The older production method is carbothermal reduction of sodium carbonate, which releases Carbon Monoxide, which will turn into CO2.
So the energy balance becomes
Na + H2O + CO2 => NaCO3 + H2
0 - 237.1 kJ/mol - 394.4 kJ/mol => -851.0 kJ/mol + 0
-631.5 kJ/mol => -851 kJ/mol
So it works out. The reaction is exothermic and a net 291.5 kJ of energy is released per mole.
But as you point out, the wild card is the Na. The above assumes you can get elemental sodium at zero energy cost. Sodium is extremely reactive and you just don't find it in its elemental state in nature. Depending on how much energy you had to use to refine some sodium compound to create the elemental Na needed for this reaction, it could be a net energy loss.
Carbon Dioxide is a very stable molecule, getting it to react requires a large amount of input energy. While TFA make it sound like we are gaining energy from this process, there is no free lunch.
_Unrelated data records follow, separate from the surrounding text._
Experiment gives unstrained Ca2Au2Pb (P4/mbm) a volume of 24.72 Å³/atom (293 K, diffraction). We ran DFT-r2SCAN on Ca2Au2Pb (P4/mbm, #127) (+1% uniaxial strain along [110]) and found that its atomic volume is 25.1 Å³ per atom.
With r2SCAN+rVV10, we obtain for a surface F atom (bonded to 2 Ti; 1.1 Å below the surface's top heavy atom; one of 6 alike) of fluorinated anatase TiO2(101), with 5.2 terminal F and 5.2 bridging F per nm² a F-Ti bond length (min) of 1.98 Å and a longest F–Ti bond length of 1.99 Å.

First-principles data

We ran rev-vdW-DF2 on SiH2OCH(CH3)2(ads) on TiSi2(021) (C49 structure, Si termination, a < c < b) and found that its longest Si-H bond length in the adsorbate is 1.57 Å.
We ran rev-vdW-DF2 on SiH2OC(CF3)(CHC(CF3)(O)) adsorbed on Ir(211) (remark: a pose with a barely broken bond is lower; some starts fell apart, so it may be short-lived) and found that its longest Si-H bond length in the adsorbate is 1.50 Å and its longest C-F bond length in the adsorbate is 1.37 Å.
When SiH3N(CH3)2 adsorbed on the Co/Si-terminated CoSi(100) surface is calculated with rev-vdW-DF2 (remark: some starts fell apart, so it may be short-lived), the longest Si-H bond length in the adsorbate is 1.81 Å.
When adsorbed Si2H6 on the Si-terminated (011) facet of PtSi (axes chosen so that b < a < c) is calculated with rev-vdW-DF2, the longest Si-H bond length in the adsorbate is 1.50 Å and the d_Si–Si of the adsorbed species is 2.35 Å.
When Si2H6 adsorbed on the Mo(110) surface precovered with 8.9 × 10^14 Cl atoms/cm² (1.12 nm² cell) is calculated with rev-vdW-DF2 (remark: an adsorbed state may be short-lived), the longest Si-H bond length in the adsorbate is 1.50 Å and the d_Si–Si of the adsorbed species is 2.35 Å.
We ran rev-vdW-DF2 on cyclo[C(CH2CH3)(SiH2)CHCHCHCH] on Si-terminated IrSi(011) (axes b < a < c) and found that its longest Si-H bond length in the adsorbate is 1.68 Å.
We ran rev-vdW-DF2 on SiH3N(CH3)2 adsorbed on Si-terminated Mo3Si(110) and found that its longest Si-H bond length in the adsorbate is 1.71 Å.
We ran rev-vdW-DF2 on SiH3N(CH3)2 adsorption on Ru/Si-terminated CsCl-type RuSi(110) and found that its longest Si-H bond length in the adsorbate is 1.81 Å.
When SiH2OCH(CH2N(CH3)2)(CH3) adsorbed at the (111) facet of Cu is calculated with rev-vdW-DF2, the longest Si-H bond length in the adsorbate is 1.57 Å.
We ran rev-vdW-DF2 on Si-terminated TiSi(210) (lattice constants b < c < a) with adsorbed SiH2N(CH3)2 and found that its longest Si-H bond length in the adsorbate is 1.57 Å.
When SiH3N(CH3)2 surface species on a TaSi2(10-12) slab with silicon termination is calculated with rev-vdW-DF2 (remark: some starts fell apart, so it may be short-lived), the longest Si-H bond length in the adsorbate is 1.70 Å.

Computed values

Formula; Symmetry; System; Theory; Remark; Calculated band gap [eV]; experiment
BaHgO2; R-3m; -; PBEsol+SOC; -; 2.4; -
cubic diamond (carbon); -; at 12 GPa; r2SCAN; -; 4.4; C (diamond, Fd-3m) at ambient pressure: band gap 5.47 eV (300 K)
Nb2HfCN2; I4/mmm, #139; -; PBEsol; -; 0.0; -
YTiGe; P4/nmm, #129; -; WC; -; 0.0; -
BV2; P-3m1; on the lattice of CV2; LDA; -; 0.0; -
antifluorite dipotassium telluride; -; -2% (001) biaxial strain; PBE; -; 2.2; -
HfSiC2; R3m, #160; +0.5% (0001) biaxial strain; HSE06@PBE; -; 2.1; -
TiNbC2; P4/mmm, #123; superlattice with 1/1 periodicity; WC; -; 0.0; -
TiMoN2; Imm2; -; PBE; -; 0.0; -
LiZnPS4; I-4; -; HSE06; -; 3.8; band gap 3.38 eV (powder, optical gap)
clausthalite (lead monoselenide); -; -; r2SCAN; -; 0.6; band gap 0.26 eV (halite, 298 K)
Mo2RuCu; P4mm, #99; -; LDA; -; 0.0; -
rocksalt lithium hydride; -; -; PBE0@PBE; -; 4.6; -
sodium acid fluoride; R-3m, #166; at 4 GPa; PBE0; -; 10.3; -
ordered Sn0.125Si0.875; P-4m2, #115; -; GFN1-xTB (tight binding); doubtful: the gap is so narrow that the bands may be crossed or inverted; 0.1; -
aluminium antimonide; F-43m, #216; -; HSE06@PBE; -; 1.7; band gap 1.6 eV (300 K)
zinc monoxide; F-43m, #216; [110] axis strained uniaxially by -2.4%; HSE06@PBE; -; 2.4; unstrained ZnO (zinc blende, F-43m): band gap 3.27 eV
zincblende Si0.5Ge0.5; -; +0.5% (001) biaxial strain; BLYP; -; 0.6; Si0.5Ge0.5 (alloy, amorphous): optical gap 1.45 eV (film, hydrogenated a-Si,Ge:H, about 50 at.% Ge, glow discharge, Tauc plot)
C15 LuAl2; -; -; r2SCAN; -; 0.0; band gap 0 eV (a metal, no gap)
stishovite (SiO2); P42/mnm; -2% uniaxial strain along [110]; HSE06@PBE; -; 7.7; unstrained SiO2 (P42/mnm): optical gap 8.75 eV (single crystal, 290 K, optical absorption threshold)
sphalerite-type cadmium(II) telluride; -; -; HSE03; -; 1.3; band gap 1.45 eV (bulk)
WNbCSi; Pmm2, #25; -; r2SCAN; -; 0.0; -
rocksalt sodium bromide; -; at 6 GPa; GW (G0W0@PBE); -; 7.2; NaBr (Fm-3m) at ambient pressure: band gap 7.1 eV
Hf2ZrTaN4; I-4m2, #119; -; WC; -; 0.0; -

Calculated properties

Task: estimate the SevenNet-0 (machine-learned potential) result for MoSiC$_2$ [#115] (under 7.5 GPa pressure).
Answer: lowest optical phonon at the zone centre (negative if imaginary) 156.5 cm⁻¹

Q: What does PBEsol give for NaBe$_4$Sb$_3$ [#166]?
A: The volume is 19.9 Å³ per atom.

Task: estimate the r2SCAN result for MoCr$_5$AlGa [#25].
Answer: longest distance from Al to its first shell of neighbours 2.643 Å

Experiment gives unstrained ZnS (hexagonal (C6v)) an electron mass of 0.28 m_e (single crystal).
Q: What does WC give for 15R-ZnS (applied [1-100]–[11-20] shear of +1.5%)?
A: The mean electron effective mass is 0.17 electron masses.

Task: estimate the TASK result for Na$_3$CrO$_4$ [#121].
Answer: density of states within about 0.2 eV of the Fermi level 0.516 states/eV per atom, spin polarisation near the Fermi level 100 % and largest spin moment on one atom 1.069 μB

Q: What does HSE06 give for Sn$_7$S$_2$Se$_2$Te$_3$ [#12] (fixed Pb$_7$S$_2$Se$_2$Te$_3$ cell)?
A: The computed smallest direct gap is 0.258 eV.

Q: What does HSE06 give for Co$_2$Cu$_2$Al$_3$ [#107]?
A: The net magnetic moment is 0.37 μB per atom.

Q: What does r2SCAN give for SnHg$_3$STe$_3$ [#156]?
A: The volume is 34.0 Å³ per atom.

Computed values

formula & symmetry & case & functional & result & expt. \\
\hline
TiZrBa2O6 & #123 & - & r²SCAN & cell parameter a 4.118 angstrom; c-axis lattice parameter 8.165 angstrom; ρ_calc 6.114 g/cm^3; average nearest-neighbour interatomic distance 2.180 angstrom; minimum first-shell distance around O 1.942 angstrom; longest O bond length in the first coordination shell 2.141 angstrom & - \\
ordered GaP0.75As0.25 & #38 & under uniaxial strain of +2.25% in the [100] direction & GGA-PBEsol & cell parameter a 3.974 angstrom; unit-cell parameter b 7.766 angstrom; c-axis lattice parameter 10.87 angstrom; ρ_calc 4.424 g/cm^3; average nearest-neighbour interatomic distance 2.368 angstrom; minimum first-shell distance around P 2.352 angstrom & - \\
ZrCu2CaS4 & #7 & +3.6% (100) biaxial strain & GGA-PBEsol & cell parameter a 6.055 angstrom; unit-cell parameter b 7.019 angstrom; c-axis lattice parameter 6.742 angstrom; ρ_calc 4.506 g/cm^3; average nearest-neighbour interatomic distance 2.354 angstrom; minimum first-shell distance around Zr 2.537 angstrom & - \\
ZrTi4N5 & R-3m & -1% uniaxial strain along [0001] & GGA-PBEsol & cell parameter a 3.035 angstrom; c-axis lattice parameter 36.72 angstrom; ρ_calc 6.000 g/cm^3; average nearest-neighbour interatomic distance 2.124 angstrom; minimum first-shell distance around Ti 2.107 angstrom; longest Ti bond length in the first coordination shell 2.120 angstrom & - \\
ScInAlN3 & Cm & - & GGA-PBEsol & cell parameter a 17.78 angstrom; unit-cell parameter b 3.373 angstrom; c-axis lattice parameter 5.280 angstrom; ρ_calc 4.797 g/cm^3; average nearest-neighbour interatomic distance 2.000 angstrom; β (conventional cell) 90.19 ° & - \\
In5As3Sb2 & I-4m2 & -0.8% biaxial strain in the (001) plane & GGA-PBEsol & cell parameter a 4.405 angstrom; c-axis lattice parameter 31.44 angstrom; ρ_calc 5.674 g/cm^3; average nearest-neighbour interatomic distance 2.694 angstrom; minimum first-shell distance around Sb 2.783 angstrom; longest Sb bond length in the first coordination shell 2.786 angstrom & - \\
Ga2BaAs2 & #14 & +1.2% (001) biaxial strain & GGA-PBE & cell parameter a 7.717 angstrom; unit-cell parameter b 10.24 angstrom; c-axis lattice parameter 7.656 angstrom; ρ_calc 5.210 g/cm^3; average nearest-neighbour interatomic distance 2.707 angstrom; minimum first-shell distance around As 2.555 angstrom & Ga2BaAs2 (P21/c): a = 7.495 Å (single crystal, single-crystal X-ray diffraction, on the paper's own axes); unstrained Ga2BaAs2 (phase not stated): density 5.53 g/cm³ (200 K, calculated from X-ray cell) \\
ordered CdS0.5Se0.5 & #123 & - & GGA-PBEsol & cell parameter a 3.904 angstrom; c-axis lattice parameter 5.533 angstrom; ρ_calc 6.614 g/cm^3; average nearest-neighbour interatomic distance 2.760 angstrom; minimum first-shell distance around Se 2.760 angstrom; longest Se bond length in the first coordination shell 2.766 angstrom & - \\
BiSnCuAu & #156 & +2% (11-20) biaxial strain & GGA-PBE & cell parameter a 4.485 angstrom; c-axis lattice parameter 5.480 angstrom; ρ_calc 10.47 g/cm^3; average nearest-neighbour interatomic distance 2.756 angstrom; minimum first-shell distance around Cu 2.665 angstrom; longest Cu bond length in the first coordination shell 2.865 angstrom & - \\
MgCa2F6 & #71 & - & GGA-PBEsol & cell parameter a 3.755 angstrom; unit-cell parameter b 5.282 angstrom; c-axis lattice parameter 11.05 angstrom; ρ_calc 3.309 g/cm^3; average nearest-neighbour interatomic distance 2.211 angstrom & - \\
Tl2CuVO4 & P21 & - & PBE+U & cell parameter a 6.490 angstrom; unit-cell parameter b 6.080 angstrom; c-axis lattice parameter 8.108 angstrom; β (conventional cell) 98.90 ° & - \\
stage-2 lithiated graphite (LiC12) & - & - & rev-vdW-DF2 & cell parameter a 4.295 angstrom; c-axis lattice parameter 6.937 angstrom; ρ_calc 2.264 g/cm^3; average nearest-neighbour interatomic distance 1.502 angstrom & a = 4.288, c = 7.065 Å (second-stage graphite intercalation compound) \\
Computed values

Task: estimate the DFT-PBEsol result for anatase TiO2 (I41/amd) (+4.5% shear strain between [110] and [001]) (remark: doubtful: the differences between the cells may be largely numerical noise or rounding).
Answer: ε_s 48.5
Measurements on unstrained TiO2 (anatase, I41/amd) find a static permittivity of 31.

hybrid DFT (HSE06) gives Mn substituting for Si in beta-trisilicon tetranitride (P6<sub>3</sub>/m) (charge 0, spin 3/2, about Cs symmetry, nucleus: Si with 4 N at 1.72 to 1.73 Å, 3.03 Å from the atom with the most spin) (remark: the isotropic part lacks core polarization) an isotropic hyperfine interaction with the ²⁹Si nucleus of -3.28 MHz and a silicon-29 dipolar hyperfine coupling constant (A∥ − A<sub>iso</sub>)/2 of -0.71 MHz. DD-RSH-CAM predicts that a Ni interstitial in FeSi-type ruthenium monosilicide (P2<sub>1</sub>3) (remark: a lower state may be missing; a further charge may be stable; this method missed its lab check) has a maximum stable charge state, q<sub>max</sub> of 1 e.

bismuth iron molybdate (Bi3FeMo2O12) in C2/c, (111) surface by r2SCAN+U -> surface energy σ 0.6 J/m²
Computed values

Nb2MoGa2 (P4/mbm), neutral interstitial H atom, 30-atom cell, from the pure elements; r2SCAN+D3(BJ)-ATM; formation energy: -0.40 eV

Calculated properties

tetragonal YMn2Si2 in I4/mmm was studied in rev-vdW-DF2, where its mean density of states in a window of roughly ±0.4 eV centred on EF equals 0.633 states/eV per atom, its spin polarization around the Fermi energy equals -4.19 % and its maximum atom-resolved spin moment equals 1.744 Bohr magnetons. Experimentally, it has an ordered moment of 2.4 μB (for Mn).

A neutral vacancy on the Rh sublattice in tetragonal Mg2Rh in I4/mmm (cell size N_atoms = 27) was studied in TPSS, where its mean density of states in a window of roughly ±0.4 eV centred on EF equals 0.359 states/eV per atom.

Pd incorporated on the Co sublattice in tetragonal Ir2CoPt in P4mm (1 out of 8) was studied in TASK, where its mean density of states in a window of roughly ±0.4 eV centred on EF equals 0.998 states/eV per atom, its spin polarization around the Fermi energy equals -18.64 %, its total spin moment per cell equals 15.02 Bohr magnetons and its maximum atom-resolved spin moment equals 2.191 Bohr magnetons.

orthorhombic La2YSbP in Pmc2_1 was studied in r2SCAN meta-GGA, where its mean density of states in a window of roughly ±0.4 eV centred on EF equals 0.752 states/eV per atom and its La2YSb2–La2YP2 mixing energy (P4/mbm endmembers as reference) equals 26.24 meV per atom.

Within TM, ZnV2O4 in I41/amd (remark: not the ground state) is found to have a mean density of states in a window of roughly ±0.4 eV centred on EF of 0.526 states/eV per atom, a spin polarization around the Fermi energy of 91.15 % and a maximum atom-resolved spin moment of 1.796 Bohr magnetons. As measured, it has an ordered moment of 0.65 μB (for V, 1.8 K, neutron powder diffraction).

Within HISS, Al incorporated on the Ni sublattice in rhombohedral Ni3C (dopant: Al, 16.7%) is found to have a mean density of states in a window of roughly ±0.4 eV centred on EF of 0.236 states/eV per atom.

Within DFT-LDA, rhombohedral PtCoO2 in R-3m is found to have a mean density of states in a window of roughly ±0.4 eV centred on EF of 0.264 states/eV per atom.

Heusler Co2MnGa in Fm-3m was studied in DFT-LDA, where its mean density of states in a window of roughly ±0.4 eV centred on EF equals 0.742 states/eV per atom, its spin polarization around the Fermi energy equals 62.01 % and its maximum atom-resolved spin moment equals 2.487 Bohr magnetons. When it is measured, the ordered moment is 3 μB (L21, for Mn).

Neutral antisite Ru on the Zn sublattice in tetragonal RuZnSn4 in I4/mcm (cell size N_atoms = 24) was studied in HSE03, where its mean density of states in a window of roughly ±0.4 eV centred on EF equals 0.241 states/eV per atom.

orthorhombic LaFe2PN in Cmcm was studied in r2SCAN meta-GGA, where its mean density of states in a window of roughly ±0.4 eV centred on EF equals 0.738 states/eV per atom.

Within r²SCAN+SOC, W incorporated on the Sc sublattice in cubic Sc4Ir7Ge6 in Im-3m (1 out of 8) is found to have a mean density of states in a window of roughly ±0.4 eV centred on EF of 0.424 states/eV per atom.

trigonal TaSn2S3Se3 in P3m1 was studied in r²SCAN+rVV10+SOC, where its mean density of states in a window of roughly ±0.4 eV centred on EF equals 0.234 states/eV per atom.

TiY2Li3S6 in C2/m
functional: r²SCAN
electron density-of-states effective mass: 1.8 mₑ
CB effective density of states at 300 K: 6.1e+19 cm⁻³
gap to the next-higher conduction band in the same spin channel: 0.12 eV
hole mass: 5.5 mₑ
hole DOS mass mdh: 12 mₑ
effective valence band density of states (300 K): 1.1e+21 cm⁻³

SnZrS4 in Pmn21
functional: r2SCAN+rVV10 shifted to the HSE06 gap
n(0): 2.83
electronic contribution to the dielectric constant: 7.98
RI at 589 nm: 3.33
optical anisotropy Δn in the long-wavelength limit: 0.398
birefringence at 589 nm: 0.771
direct optical absorption onset E_onset at 1 μm⁻¹: 1.73 eV

Pd3FeTi4 in P4/mmm
functional: r²SCAN
mean atomic volume: 15 Å³ per atom

Ga5Ca2Ge in Cmcm
functional: r²SCAN
DOS at the Fermi level: 0.27 per eV per atom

The reason why this reaction produces energy is because it is consuming pure metallic sodium and converting it to sodium bicarbonate. Pure sodium does not exist in nature at all, because it is so reactive. Manufacturing metallic sodium is an extremely energy intensive process that involves splitting molten salt (Sodium Chloride) into sodium and chlorine gas using electrolysis. This is Downs' Process. The sodium bicarbonate that this process produces has industrial applications, some of them involve reactions that release the CO2 we just spent of ton of energy capturing back into the atomsphere, baking breads and cakes for example.
Any method that involves electrolysis is going to use a ton of energy. If we are going the electrolysis route, then might as well produce hydrocarbons using electrolysis to convert water and CO2 to syngas, which can then be used to produce hydrocarbons via the Fischer–Tropsch process. Hydrocarbons are way more useful from an industrial standpoint. The most obvious is we can burn them to power legacy Internal Combustion Engine vehicles, which closes the carbon feedback loop; but that is just one use. Hydrocarbons can be used as feedstock for all kinds of organic chemistry processes, we can make tons of plastics, polymers, lubricants, carbon fiber, etc. All of these things cannot be produced without oil mining today. The nice thing about hydrocarbon synthesis is that it can replace mined fossil fuels in all our existing petrochemical manufacturing processes. The same cannot be said about baking soda.